What the task requires: A verbatim transcript of the lines below, starting at the first and ending with the one that holds "-0.75 eV per atom | - |", is what should be produced.

Supplied data:
******************************
| Crystal | Space group | Case | Functional | Remark | Result | measured |
|---|---|---|---|---|---|---|
| Na2KP | No. 59 | - | LAK | - | average volume per atom 27.3 Å³ per atom | - |
| Ga2In4Ba2S11 | No. 1 | - | r2SCAN+rVV10 | - | formation enthalpy -1.16 eV per atom | - |
| ZrBH | No. 63 | - | DFT-PBE | - | formation enthalpy -0.75 eV per atom | - |
| FrKAu2Cl6 | P21/m | - | HSEsol | - | computed minimum vertical gap between the valence and conduction bands 2.10 eV; computed band gap in the presence of spin-orbit coupling 1.89 eV; mass density 4.74 g cm⁻³; energy relative to the most stable decomposition products 10 meV/atom | - |
| double perovskite WFeCa2O6 | - | - | DFT-r2SCAN | - | mass density 5.94 g cm⁻³; energy relative to the most stable decomposition products 22 meV/atom; cohesive energy 6.05 eV per atom; N(E_F) 0.10 per eV per atom | - |
| Fe2CsO4 | No. 5 | - | r2SCAN+U | - | largest local moment 3.41 Bohr magnetons; net magnetization 0.00 T; magnetic energy difference ΔE = E_other − E_FM (lowest-energy other order) -178 meV per magnetic atom | - |
| ScLuCl3 | No. 12 | - | HSEsol | - | computed bandgap 1.25 eV | - |
| delafossite LuAgO2 | No. 166 | - | DFT-HSE06 | - | computed bandgap 3.51 eV | - |
| GaI3 | No. 23 | - | r2SCAN+D4 | - | average volume per atom 42.1 Å³ per atom | GaI3 (P21/c): volume = 41.08 Å³/atom (diffraction) |
| VAl2BeO6 | No. 33 | - | r2SCAN+U | - | shear modulus G 144 GPa; modulus of elasticity in tension 359 GPa | - |
| Ba3FeO4 | P63/m | - | DFT-HSE06 | - | formation enthalpy -2.37 eV per atom | - |
| CoSrCl4 | No. 88 | - | r2SCAN+U | - | computed minimum vertical gap between the valence and conduction bands 3.73 eV | - |
| CaSO4 | No. 141 | - | an optimally tuned hybrid (PBE-based) | - | computed E_g,dir − E_g,fund (OT hybrid functional) 0.00 eV; SR exact-exchange weight from optimal tuning 41.3 %; position variance ⟨r²⟩ − ⟨r⟩² of the tuning Wannier function 3.00 Å² | - |
| Rh2HfB2 | No. 9 | - | DFT-r2SCAN | - | formation enthalpy -0.81 eV per atom | - |
| Cs3As2Cl9 | No. 164 | - | DFT-HSE06 | - | computed minimum vertical gap between the valence and conduction bands 3.20 eV | - |
| Ag2Re4O13 | P2/m | - | DFT-PBEsol | - | mass density 7.70 g cm⁻³; N(E_F) 0.30 per eV per atom | - |
| Cu2LaNaP2 | No. 194 | - | DFT-r2SCAN | - | average volume per atom 19.1 Å³ per atom | - |
| Cs3NiO6 | No. 2 | - | r2SCAN+U | the magnetic order is undecided | largest local moment 0.77 Bohr magnetons; net magnetization 0.15 T; magnetic energy difference ΔE = E_other − E_FM (lowest-energy other order) 0.0 meV per magnetic atom | - |
| ReOCl2 | No. 12 | - | r2SCAN+rVV10 | - | average volume per atom 18.6 Å³ per atom | - |
| Li2BeOF2 | R3m | gap: G0W0 | the Bethe-Salpeter equation (on r2SCAN's bands) | - | lowest singlet exciton binding energy from the Bethe–Salpeter equation 1.392 eV; energy of the first bright exciton relative to the lowest singlet exciton 0.000 meV; energy difference ΔE between the first non-dark singlet state and the lowest singlet state 0.000 meV; total oscillator strength of the lowest bright exciton 4.91 per nm³; oscillator strength f of the lowest-energy bright exciton, maximized over light polarization 7.4 per nm³; E(S_1) − E(T_1) 313.8 meV | - |
| Cs2FeO(PO4) | Cc | transition: Néel | r2SCAN linear response, mean field | - | mean-field T_N from linear-response exchange constants 1071 K | - |
| LuMg2Rh | Cmcm | - | DFT-r2SCAN | - | mass density 6.58 g cm⁻³; energy relative to the most stable decomposition products 45 meV/atom; cohesive energy 3.76 eV per atom; N(E_F) 0.53 per eV per atom | - |
| NbLuO4 | No. 13 | - | r2SCANh | - | average volume per atom 11.7 Å³ per atom | - |
| Mg2AlO2(BO3) | P2/m | - | DFT-r2SCAN | - | formation enthalpy -3.02 eV per atom | - |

Calculated properties

crystal, symmetry, case, functional, result, observed
Ag2 In3 Ni1, P3m1, -, optPBE-vdW, DOS near E_F (about ±0.2 eV) 0.426 states/eV per atom, -
thiospinel NiRh₂S₄, -, -, DFT (PBEsol), volume per atom 15.7 Å^3/atom, -
indium bismuthide (InBi), P4/nmm, (100) in-plane biaxial strain of +1.5%, r2SCAN meta-GGA, volume per atom 31.9 Å^3/atom, unstrained InBi (P4/nmm): volume 29.88 Å³/atom (diffraction)
germanium tetrafluoride (GeF₄), C2/c, -, HSE06+D3, calculated band gap 8.30 eV, -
When Cd5Be2S7 (space group R3m, rhombohedral) is calculated with PET-OMat-S (machine-learned potential), the energy of formation is -0.64 eV per atom.

When SnGe3Te4 (space group Pm, monoclinic) is calculated with optB88-vdW (remark: doubtful: it includes the strain energy of another functional's geometry), the energy of formation is -0.16 eV per atom.

We ran DFT (PBEsol) on V2Hf2S7Se (space group P3m1) (remark: doubtful: it includes the strain energy of another functional's geometry) and found that its energy of formation is -1.25 eV per atom.

When GaAlP2 (space group P-4m2, tetragonal) is calculated with DFT (PBE), the energy of formation is -0.52 eV per atom.

When TbMn4Ni (space group P-62m, hexagonal) is calculated with DFT (PBE), the energy of formation is 0.21 eV per atom.

When BaAl2SnO6 (space group R32, rhombohedral) is calculated with DFT (PBE), the energy of formation is -2.26 eV per atom.

We ran PBE+D3(BJ) on WMoO4 (space group P-6m2, hexagonal) and found that its energy of formation is -1.90 eV per atom.

We ran MACE-MPA-0 (machine-learned potential) on Bi2AlGaO6 (space group R3) and found that its energy of formation is -1.94 eV per atom.

We ran PBE+U on KNaMnF4 (space group P4/mmm, tetragonal) and found that its energy of formation is -2.93 eV per atom.

When MnFe3Pt2Co2 (space group Pmmm, orthorhombic) is calculated with DFT (PBE) (remark: doubtful: it includes the strain energy of another functional's geometry), the energy of formation is -0.07 eV per atom.

When PbAl2TiO6 (space group I-42m, tetragonal) is calculated with MACE-MPA-0 (machine-learned potential), the energy of formation is -2.50 eV per atom.

When CaSrTi2O6 (space group P4/mmm) is calculated with MACE-MPA-0 (machine-learned potential), the energy of formation is -3.26 eV per atom.

We ran DFT (LDA) on CdZnSe2 (space group P-4m2) and found that its energy of formation is -0.53 eV per atom.

We ran DFT (PBE) on InBNP (space group P3m1, trigonal) and found that its energy of formation is -0.12 eV per atom.

When MoTeO4 (space group Cmmm, orthorhombic) is calculated with DFT (PBE) (remark: doubtful: it includes the strain energy of another functional's geometry), the energy of formation is -1.23 eV per atom.

When PtNiGe3 (space group P3m1, trigonal) is calculated with SevenNet-0 (machine-learned potential), the energy of formation is -0.24 eV per atom.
******************************
Output for this exercise:
| Crystal | Space group | Case | Functional | Remark | Result | measured |
|---|---|---|---|---|---|---|
| Na2KP | No. 59 | - | LAK | - | average volume per atom 27.3 Å³ per atom | - |
| Ga2In4Ba2S11 | No. 1 | - | r2SCAN+rVV10 | - | formation enthalpy -1.16 eV per atom | - |
| ZrBH | No. 63 | - | DFT-PBE | - | formation enthalpy -0.75 eV per atom | - |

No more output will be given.